Problem requirements: Scan the records beneath this line for the line holding "Answer: unit-cell parameter" and the line holding "DFT results", then transcribe exactly those two and all lines between.

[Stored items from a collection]
==========
1. amorphous InGaZnO4 of low density (4.75 g/cm³), Ga atom (neighbours O at 1.84, 1.86, 1.91 and 1.94 Å; nearest metal Ga at 2.81 Å; 4.01 Å from the defect) at an O vacancy holding two H (charge +1; as H2; the missing O was bonded to 1 Ga and 2 Zn; nearest metals Ga at 1.8 Å, Zn at 2.6 Å, Zn at 2.8 Å, In at 3.1 Å and Ga at 3.7 Å): LAK on r2SCAN geometries (remark: not checked against measurements; a learned potential made the glass; the structure isn't a minimum in HSE06; the isotropic part lacks core polarization; this form is never the stable one in HSE06) a_iso for ⁶⁹Ga 28.1 MHz, gallium-69 principal hyperfine value of least magnitude 26.6 MHz, ⁶⁹Ga HFC tensor principal value of intermediate magnitude 28.1 MHz, largest-magnitude principal value of the ⁶⁹Ga hyperfine tensor 29.6 MHz
2. amorphous In-Ga oxide (In:Ga = 1:5), Ga atom (neighbours O at 1.86, 1.92 and 1.94 Å; nearest metal Ga at 3.09 Å; 1.55 Å from the defect) with the most spin in its sphere at an O vacancy (charge +1; the missing O was bonded to 1 In and 2 Ga; nearest metals Ga at 1.5 Å, Ga at 2.5 Å, In at 2.6 Å, In at 3.4 Å and Ga at 3.6 Å): LAK on r2SCAN geometries (remark: not checked against measurements; a learned potential made the glass; the isotropic part lacks core polarization; this form is never the stable one in HSE06) a_iso for ⁶⁹Ga 3385 MHz, gallium-69 principal hyperfine value of least magnitude 3310 MHz, ⁶⁹Ga HFC tensor principal value of intermediate magnitude 3311 MHz, largest-magnitude principal value of the ⁶⁹Ga hyperfine tensor 3535 MHz
3. gallium zinc oxide (amorphous, 1 Ga per 2 Zn), Ga atom (neighbours O at 1.85, 1.86 and 1.87 Å; nearest metal Zn at 2.56 Å; 2.63 Å from the defect) with the most spin in its sphere at an O vacancy holding one H (charge 0; as H on metal; the missing O was bonded to 1 Ga and 2 Zn; nearest metals Zn at 1.4 Å, Zn at 2.0 Å, Ga at 2.6 Å, Ga at 3.2 Å and Zn at 3.5 Å): HSE06 on r2SCAN geometries (remark: not checked against measurements; a learned potential made the glass; this method's Ga and In couplings were 30 to 70% too small in two measured radicals; the isotropic part lacks core polarization; this form is never the stable one in HSE06) a_iso for ⁶⁹Ga 1467 MHz, gallium-69 principal hyperfine value of least magnitude 1394 MHz, ⁶⁹Ga HFC tensor principal value of intermediate magnitude 1401 MHz, largest-magnitude principal value of the ⁶⁹Ga hyperfine tensor 1607 MHz
4. non-crystalline In–Ga–Zn oxide with [In]:[Ga]:[Zn] = 1:4:1, Ga atom (neighbours O at 1.82, 1.83 and 1.89 Å; nearest metal Ga at 2.89 Å; 1.87 Å from the defect) at an O vacancy (charge +1; the missing O was bonded to 3 Ga; nearest metals Ga at 1.7 Å, Ga at 1.9 Å, Ga at 2.6 Å, Zn at 3.4 Å and Ga at 3.4 Å): DFT (r2SCAN) (remark: not checked against measurements; a learned potential made the glass; this method's Ga and In couplings were 30 to 70% too small in two measured radicals; the isotropic part lacks core polarization; this form is never the stable one in HSE06) a_iso for ⁶⁹Ga 577 MHz, gallium-69 principal hyperfine value of least magnitude 534 MHz, ⁶⁹Ga HFC tensor principal value of intermediate magnitude 536 MHz, largest-magnitude principal value of the ⁶⁹Ga hyperfine tensor 660 MHz
5. amorphous Ga-Zn oxide (Ga:Zn = 5:1), Ga atom (neighbours O at 1.79, 1.83, 1.91 and 1.91 Å; nearest metal Ga at 2.99 Å; 2.95 Å from the defect) at interstitial H (charge 0; as H on metal; nearest metals Zn at 1.9 Å, Ga at 2.2 Å, Ga at 2.8 Å, Ga at 2.9 Å and Ga at 3.0 Å): DFT (r2SCAN) (remark: a learned potential made the glass; this method's Ga and In couplings were 30 to 70% too small in two measured radicals; the isotropic part lacks core polarization; this form is never the stable one in HSE06) a_iso for ⁶⁹Ga -17.2 MHz, gallium-69 principal hyperfine value of least magnitude -16.5 MHz, ⁶⁹Ga HFC tensor principal value of intermediate magnitude -17.3 MHz, largest-magnitude principal value of the ⁶⁹Ga hyperfine tensor -17.7 MHz
6. indium gallium oxide (amorphous, 1 In per 1 Ga), Ga atom (neighbours O at 1.83, 1.84 and 1.88 Å; H at 1.58 Å; nearest metal Ga at 2.97 Å; 1.58 Å from the defect) at an O vacancy holding one H (charge 0; as H on metal; the missing O was bonded to 2 In and 1 Ga; nearest metals Ga at 1.8 Å, In at 2.3 Å, In at 2.6 Å, In at 3.7 Å and In at 3.7 Å): LAK on r2SCAN geometries (remark: not checked against measurements; a learned potential made the glass; it may ionize in a larger cell; the isotropic part lacks core polarization; this form is never the stable one in HSE06) a_iso for ⁶⁹Ga 198 MHz, gallium-69 principal hyperfine value of least magnitude 190 MHz, ⁶⁹Ga HFC tensor principal value of intermediate magnitude 190 MHz, largest-magnitude principal value of the ⁶⁹Ga hyperfine tensor 215 MHz
7. amorphous Ga2O3, Ga atom (neighbours O at 1.86, 1.87, 1.88 and 1.89 Å; nearest metal Ga at 3.12 Å; 2.38 Å from the defect) at interstitial H (charge 0; as unbonded H; nearest metals Ga at 2.4 Å, Ga at 2.7 Å, Ga at 2.8 Å, Ga at 2.9 Å and Ga at 3.0 Å): LAK on r2SCAN geometries (remark: a learned potential made the glass; the isotropic part lacks core polarization; this form is never the stable one in HSE06) a_iso for ⁶⁹Ga -57.1 MHz, gallium-69 principal hyperfine value of least magnitude -52.6 MHz, ⁶⁹Ga HFC tensor principal value of intermediate magnitude -59.0 MHz, largest-magnitude principal value of the ⁶⁹Ga hyperfine tensor -59.7 MHz
8. gallium zinc oxide (amorphous, 1 Ga per 1 Zn), Ga atom (neighbours O at 1.83, 1.85, 1.85 and 1.86 Å; nearest metal Zn at 3.05 Å; 4.88 Å from the defect) at an O vacancy (charge +1; the missing O was bonded to 3 Ga; nearest metals Ga at 1.8 Å, Ga at 2.0 Å, Ga at 2.1 Å, Zn at 3.3 Å and Zn at 3.6 Å): LAK on r2SCAN geometries (remark: not checked against measurements; a learned potential made the glass; the isotropic part lacks core polarization; this form is never the stable one in HSE06) a_iso for ⁶⁹Ga 48.6 MHz, gallium-69 principal hyperfine value of least magnitude 45.2 MHz, ⁶⁹Ga HFC tensor principal value of intermediate magnitude 45.8 MHz, largest-magnitude principal value of the ⁶⁹Ga hyperfine tensor 54.7 MHz
9. gallium zinc oxide (amorphous, 2 Ga per 1 Zn), Ga atom (neighbours O at 1.78, 1.82, 1.89 and 2.00 Å; nearest metal Ga at 2.75 Å; 2.42 Å from the defect) at an O vacancy (charge +1; the missing O was bonded to 2 Ga and 1 Zn; nearest metals Ga at 1.5 Å, Zn at 2.3 Å, Ga at 2.4 Å, Ga at 3.0 Å and Ga at 3.1 Å): HSE06 on r2SCAN geometries (remark: not checked against measurements; a learned potential made the glass; this method's Ga and In couplings were 30 to 70% too small in two measured radicals; the isotropic part lacks core polarization; this form is never the stable one in HSE06) a_iso for ⁶⁹Ga 24.0 MHz, gallium-69 principal hyperfine value of least magnitude 12.9 MHz, ⁶⁹Ga HFC tensor principal value of intermediate magnitude 13.0 MHz, largest-magnitude principal value of the ⁶⁹Ga hyperfine tensor 46.1 MHz
10. amorphous In-Ga-Zn oxide (In:Ga:Zn = 3:1:2), Ga atom (neighbours O at 1.80, 1.82, 1.85 and 1.89 Å; nearest metal Zn at 2.84 Å; 2.59 Å from the defect) at interstitial H (charge 0; as H on metal; nearest metals Zn at 1.9 Å, In at 2.0 Å, Ga at 2.6 Å, In at 2.9 Å and Zn at 3.0 Å): HSE06 on r2SCAN geometries (remark: a learned potential made the glass; the structure isn't a minimum in HSE06; this method's Ga and In couplings were 30 to 70% too small in two measured radicals; the isotropic part lacks core polarization; this form is never the stable one in HSE06) a_iso for ⁶⁹Ga -24.9 MHz, gallium-69 principal hyperfine value of least magnitude -23.8 MHz, ⁶⁹Ga HFC tensor principal value of intermediate magnitude -24.9 MHz, largest-magnitude principal value of the ⁶⁹Ga hyperfine tensor -25.9 MHz
11. amorphous In-Ga-Zn oxide (In:Ga:Zn = 2:1:2), Ga atom (neighbours O at 1.80, 1.83 and 1.84 Å; nearest metal Zn at 3.08 Å; 1.89 Å from the defect) at an O vacancy (charge +1; the missing O was bonded to 2 Ga and 1 Zn; nearest metals Ga at 1.6 Å, Ga at 1.9 Å, Zn at 2.1 Å, Zn at 3.0 Å and In at 3.2 Å): LAK on r2SCAN geometries (remark: not checked against measurements; a learned potential made the glass; the isotropic part lacks core polarization; this form is never the stable one in HSE06) a_iso for ⁶⁹Ga 287 MHz, gallium-69 principal hyperfine value of least magnitude 252 MHz, ⁶⁹Ga HFC tensor principal value of intermediate magnitude 255 MHz, largest-magnitude principal value of the ⁶⁹Ga hyperfine tensor 353 MHz
12. non-crystalline In–Ga–Zn oxide with [In]:[Ga]:[Zn] = 1:3:6, Ga atom (neighbours O at 1.83, 1.90 and 1.90 Å; nearest metal Zn at 2.93 Å; 1.81 Å from the defect) with the most spin in its sphere at an O vacancy (charge +1; the missing O was bonded to 2 Ga and 1 Zn; nearest metals Ga at 1.8 Å, Zn at 2.2 Å, Ga at 2.3 Å, Zn at 3.1 Å and Ga at 3.1 Å): HSE06 on r2SCAN geometries (remark: not checked against measurements; a learned potential made the glass; it may ionize in a larger cell; this method's Ga and In couplings were 30 to 70% too small in two measured radicals; the isotropic part lacks core polarization; this form is never the stable one in HSE06) a_iso for ⁶⁹Ga 2781 MHz, gallium-69 principal hyperfine value of least magnitude 2709 MHz, ⁶⁹Ga HFC tensor principal value of intermediate magnitude 2710 MHz, largest-magnitude principal value of the ⁶⁹Ga hyperfine tensor 2924 MHz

First-principles data

* MnO₆Pb₂Te (No. 225): vdW-DF2 (remark: not the ground state) calculated band gap 0.3 eV
* Cu₂GeLa₆Se₁₄Si (No. 143), ε = -3.6% along [1-100], all other strain components zero: HSE06 calculated band gap 2.3 eV
* AsBaHHg (No. 129), -0.5% (001) biaxial strain: r2SCAN calculated band gap 0.0 eV
* L10 CdPt: r2SCAN calculated band gap 0.0 eV
* spinel CdIn2O4 (Fd-3m), -1.2% biaxial strain in the (111) plane: HSE06 calculated band gap 2.6 eV
* baddeleyite-type NNbO: B1WC calculated band gap 2.8 eV; vs measured: NNbO (P21/c): band gap 2.1 eV (film)
* intermetallic HfZnNiAl (No. 216): HSE06 calculated band gap 0.0 eV
* AlGa₃NP₃ (No. 160): vdW-DF-cx (remark: doubtful: the gap is so narrow that the bands may be crossed or inverted) calculated band gap 0.1 eV
* B2AsP (P-4m2): r2SCAN calculated band gap 1.3 eV
* cesium silver scandium chloride Cs₂AgScCl₆ (No. 225): B3PW91 calculated band gap 5.2 eV
* In₄S₃SeTe₂ (No. 160): vdW-DF3-opt2 calculated band gap 0.0 eV
* AsGaIn₄Sb₄ (No. 160): r2SCAN calculated band gap 0.0 eV
* Ga₂In₂P₃Sb (No. 35): PBEsol (remark: doubtful: the gap is so narrow that the bands may be crossed or inverted) calculated band gap 0.0 eV
* TaWTi (Amm2), on the lattice of TaWMo: PBEsol calculated band gap 0.0 eV
* Cu₂HgSe₂SiTe₂ (No. 42): r2SCAN (remark: doubtful: the gap is so narrow that the bands may be crossed or inverted) calculated band gap 0.1 eV
* AsBiLu₄PSb (No. 10): rev-vdW-DF2 calculated band gap 0.0 eV
* AsK₂Mg₂P (No. 11), superlattice with a 2 + 2 repeat: GW (G0W0@HSE06) calculated band gap 2.6 eV
* B5PAsSb3 (R3m): HSE06 calculated band gap 1.1 eV
* lithium platinum fluoride LiPtF₆ (No. 148): HSE06 calculated band gap 0.0 eV
* LiNOPb (No. 160), at the lattice parameters of LiGeNO: r2SCAN calculated band gap 0.3 eV
* Ge₆SSeTe₄ (No. 156): rMS-RPBEl calculated band gap 0.4 eV
* Cl₄Cs₂F₂Ge (No. 139), 1 GPa: HSE06 calculated band gap 4.4 eV
* intermetallic VRhSn (No. 216): WC calculated band gap 0.4 eV
* GeLa₂SnZn₂ (No. 187): HSE06 calculated band gap 0.0 eV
Simulation summary

formula, symmetry, case, method, remark, result
Mg2Mn3O8, P4332, -, HSE06, -, volume 11 Å³/atom
TaS, P-6m2, -, r2SCAN, -, net spin moment 0.0 Bohr magnetons per atom
LiCuP2N4, I-4, (211) slab, r2SCAN, may be polar, γ_surf 2.0 J/m²
Cs2Rb2PdTe2Cl2, Cmmm, (201) slab, r2SCAN+rVV10, -, γ_surf 0.4 J/m²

Task: estimate the DFT (PBEsol) result for Fe3Pt2Pd3 in P-4m2, No. 115.
Answer: unit-cell parameter a 3.791 Å and c 7.629 Å

Task: estimate the r2SCAN-L result for TlIrCrO6 in P312, No. 149 (remark: doubtful).
Answer: near-Fermi-level density of states (DOS, window half-width ≈ 0.4 eV) 0.482 states/eV per atom and maximum local spin moment 1.913 μ_B

Q: What does TM give for Cd_Pd in La2Ir3PdAl4 in P-4m2, No. 115 (on 1 of 4 sublattice sites) (remark: doubtful: it includes the strain energy of another functional's geometry)?
A: The energy of substitution is 1.9 eV.

Q: What does SevenNet-0 (machine-learned potential) give for a Ca2WO5(0 0 1) slab in C2, No. 5 (thickness t = 21.5 Å)?
A: The surface formation energy is 0.6 J m-2.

DFT results

With RPBE, we obtain for an isolated W adatom on Ru(0001) under 1.5% biaxial tensile strain (remark: not checked against measurements) an activation energy for adatom hopping along the easiest direction of 0.594 eV. Calculations on a single Ni adatom on Si(100)-(2×1), with one H on each dimer atom with rev-vdW-DF2 (remark: the same calculation in r2SCAN+rVV10 missed its lab check on barriers; the adatom is metastable, as it's lower once it enters or rearranges the surface; it lies within the top layers, so is no ordinary adatom) yield an activation energy for adatom hopping along the easiest direction of 1.243 eV and an E_a for hopping along the second-fastest diffusion direction of 1.347 eV. With PBEsol, we obtain for a single Ru adatom on W(110) with Cr in a quarter of its top layer (remark: not checked against measurements; the added element's arrangement is assumed) an activation energy for adatom hopping along the easiest direction of 1.140 eV. Calculations on a single Cu adatom on C-covered Ir(111) (θ_C = 0.25 ML) with r²SCAN+rVV10 (remark: not checked against measurements; the added element's arrangement is assumed) yield an activation energy for adatom hopping along the easiest direction of 0.820 eV. Calculations on a single W adatom on a monolayer of W adopting the in-plane lattice of Mo(110) with PBEsol (remark: not checked against measurements; the added element's arrangement is assumed) yield an activation energy for adatom hopping along the easiest direction of 0.922 eV. Calculations on a single Ru adatom on bare TiN(100) with r²SCAN+rVV10 (remark: this method missed its lab check on barriers) yield an activation energy for adatom hopping along the easiest direction of 0.377 eV. Calculations on a single Cu adatom on a WSe₂ monolayer with HSE06//r²SCAN+rVV10 (remark: the same calculation in r2SCAN+rVV10 missed its lab check on barriers) yield an activation energy for adatom hopping along the easiest direction of 0.089 eV. With RPBE, we obtain for an isolated B adatom on Co(0001) (remark: the same calculation in r2SCAN+rVV10 missed its lab check on barriers) an activation energy for adatom hopping along the easiest direction of 0.133 eV. With r²SCAN+rVV10, we obtain for a single Al adatom on monolayer MoS2 under 1.5% of biaxial tension (remark: this method missed its lab check on barriers; may depend on the cell and k-mesh) an activation energy for adatom hopping along the easiest direction of 0.278 eV. Calculations on a single N adatom on Pt(111) with PBEsol (remark: the same calculation in r2SCAN+rVV10 missed its lab check on barriers) yield an activation energy for adatom hopping along the easiest direction of 0.855 eV. Calculations on a single Cu adatom on Ta(110) with Pt in a quarter of its top layer with PBEsol (remark: not checked against measurements; the added element's arrangement is assumed) yield an activation energy for adatom hopping along the easiest direction of 0.493 eV. Calculations on an isolated O adatom on Ti(0001) with RPBE (remark: the same calculation in r2SCAN+rVV10 missed its lab check on barriers) yield an activation energy for adatom hopping along the easiest direction of 0.642 eV.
==========
Response below:
Answer: unit-cell parameter a 3.791 Å and c 7.629 Å

Task: estimate the r2SCAN-L result for TlIrCrO6 in P312, No. 149 (remark: doubtful).
Answer: near-Fermi-level density of states (DOS, window half-width ≈ 0.4 eV) 0.482 states/eV per atom and maximum local spin moment 1.913 μ_B

Q: What does TM give for Cd_Pd in La2Ir3PdAl4 in P-4m2, No. 115 (on 1 of 4 sublattice sites) (remark: doubtful: it includes the strain energy of another functional's geometry)?
A: The energy of substitution is 1.9 eV.

Q: What does SevenNet-0 (machine-learned potential) give for a Ca2WO5(0 0 1) slab in C2, No. 5 (thickness t = 21.5 Å)?
A: The surface formation energy is 0.6 J m-2.

DFT results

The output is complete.